> **Prompt**:
The passage on The Book Of The New Sun comes first on this page. For each statement, indicate whether it agrees with the passage by answering yes or no, and quote the words that decide the matter.
(a) The passage defines "destrier" as a medieval term for a knight's horse.
(b) According to the passage, science fiction readers generally enjoy long, mellifluous sentences.
(c) The passage says that the fundamental flaws of man have changed on Urth.

> **Given text**:
┄┄┄┄┄┄┄┄┄┄┄┄┄┄┄┄┄┄┄┄
The Book Of The New Sun is arguably science fiction's crowning achievement
to date, in its scope, its innate understanding and subsequent casting-off
of forms and accepted precepts. Certainly, it is difficult at times, and
while science fiction readers have grown accustomed to their own special
vocabulary and accepted the making-up of words to describe things for which
there are no words ("Grok", "Slan", etc.), Wolfe, in a very simple and 
subtle manner, turns even this convention on its head with his use of
archaic words, and Latin usage, words that have rung in other people's
ears and have come out of other people's mouths (like "destrier" - a medieval
term for a knight's horse). Science fiction readers don't generally like
long, mellifluous sentences of this nature; we want Hemingway-esque,
Heinlein-esque sentence structure. Gritty, to-the-point, advancing the
story with every clause. We don't like Melville or Marquez, with their
two-page sentences that are like mazes of apposition, predication, and
subject-verb agreements a mile long. Wolfe, in turn, writes sentences 
that are paragraphs and paragraphs that are sentences, turning the long
into the short and the short into the long. He brings back to modern
literature the sheer joy of reading for reading's sake, something that
the "good read" and the "great story" generally don't offer. Each page
reveals something new, some surprise, some totally different way of 
looking at reality. 

In the larger scale, beyond his minor triumphs of structure of clause,
phrase, sentence and paragraph, Wolfe presents a world that evokes so
many different things to so many different people that this one quality
alone makes the book deserving of great praise. To some, Urth is medieval.
To others, it is Egyptian, Byzantine, Roman, Foundation (Asimov), Future
History (Heinlein). Urth reminds me of Jack Vance's deeply symbolic societies
where form is more than function, of Smith's Instrumentality where what is
best for Man is to remain ignorant and keep knowledge, true knowledge, in
the hands and hearts of a select few, of Louis XIV's Versailles, of Eliza-
bethan England, of Renaissance Italy, of Macbeth. And more, although the
primary accomplishment is that Urth is none of these things, that it is
a construct of Wolfe's, as real and vivid (see, Charlie?) as 20th Century
America. Urth is so strange, so wonderful, so alien, and yet the fundamental
nature of human beings, the fundamental flaws of man, are still the same,
and still worked out on a tapestry of incredible imagery and breathtaking
scope.
┄┄┄┄┄┄┄┄┄┄┄┄┄┄┄┄┄┄┄┄
> **Stored data**:
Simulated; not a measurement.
{"formula": "Ag2Cr3TaS8", "space_group": "Pm", "property": "band gap", "method": {"name": "HSE06, without phonons or spin–orbit coupling", "program": "dft", "known_error": "In our tests HSE06 left no gap in two magnets that are measured to have one of about 1 eV or more."}, "notes": ["The calculation keeps the crystal's symmetry, so it could miss a gap that needs orbitals or charges to order, or atoms to pair.", "The remaining notes are on the crystal's structure and ground state.", "Without a U, r²SCAN can turn an insulating sulfide or selenide with moments into a metal, as r²SCAN did GaV₄S₈ in our tests, though most such metals had no gap in HSE06 either.", "r²SCAN can give a metal moments that are too large, or that the real one lacks, and can choose the wrong order."], "caution": "The crystal's structure or ground state is in some doubt; see the notes after the results.", "values": {"band_gap_eV": 0.0}, "structure": {"cell": {"a": 5.946, "b": 3.454, "c": 13.751, "beta": 99.82}, "sites": [["Ag", "1a", 0, 0, 0], ["Ag", "1b", 0.3497, 0.5, 0.556], ["Cr", "1a", -0.0555, 0, 0.7731], ["Cr", "1b", 0.9514, 0.5, 0.2751], ["Cr", "1b", 0.4098, 0.5, 0.7821], ["Ta", "1a", 0.4841, 1, 0.2775], ["S", "1b", 0.3246, 0.5, 0.3776], ["S", "1a", 0.3043, 0, 0.8826], ["S", "1b", 0.588, 0.5, 0.1661], ["S", "1a", 0.5569, 0, 0.684], ["S", "1a", 0.0819, 1, 0.179], ["S", "1b", 0.0502, 0.5, 0.6724], ["S", "1b", 0.7978, 0.5, 0.8711], ["S", "1a", 0.8391, 1, 0.3828]], "relaxed_in": "r²SCAN", "starting_structure": "a calculated one from the Materials Project"}, "ground_state": {"method": "r²SCAN", "program": "dft", "energy_above_hull_meV_per_atom": 49, "band_gap_eV": 0.0, "band_gap_with_spin_orbit_eV": 0.0, "magnetic_order": "antiferromagnetic"}, "notes_on_the_results": {"notes": ["The remaining notes are on the crystal's structure and ground state.", "The crystal's relaxation moved far from the starting structure.", "The crystal lies 49 meV per atom above another structure of this formula, one from the Materials Project in space group Pmna."]}, "run_times": {"this_property": ["HSE06 single point with band energies, 2 runs (28 atoms, 30 k-points, bands at 11 k-points, spin-polarised): 3.0 to 3.5 min each on 32 vCPUs (Intel Xeon).", "PBEsol+U single point, 6 runs (28 atoms, 6 k-points, spin-polarised): 19 to 79 s each on 4 vCPUs (Intel Xeon), summing to 4.8 min.", "PBEsol+U search for the lowest filling of the orbitals (28 atoms, 6 k-points, spin-polarised, light settings): 5.0 min on 4 vCPUs (Intel Xeon).", "Together these used 4.1 vCPU-hours."]}}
┄┄┄┄┄┄┄┄┄┄┄┄┄┄┄┄┄┄┄┄
> **Answer below**:
(a) Yes: "a medieval term for a knight's horse"
(b) No: "Science fiction readers don't generally like long, mellifluous sentences of this nature"
(c) No: "the fundamental flaws of man, are still the same"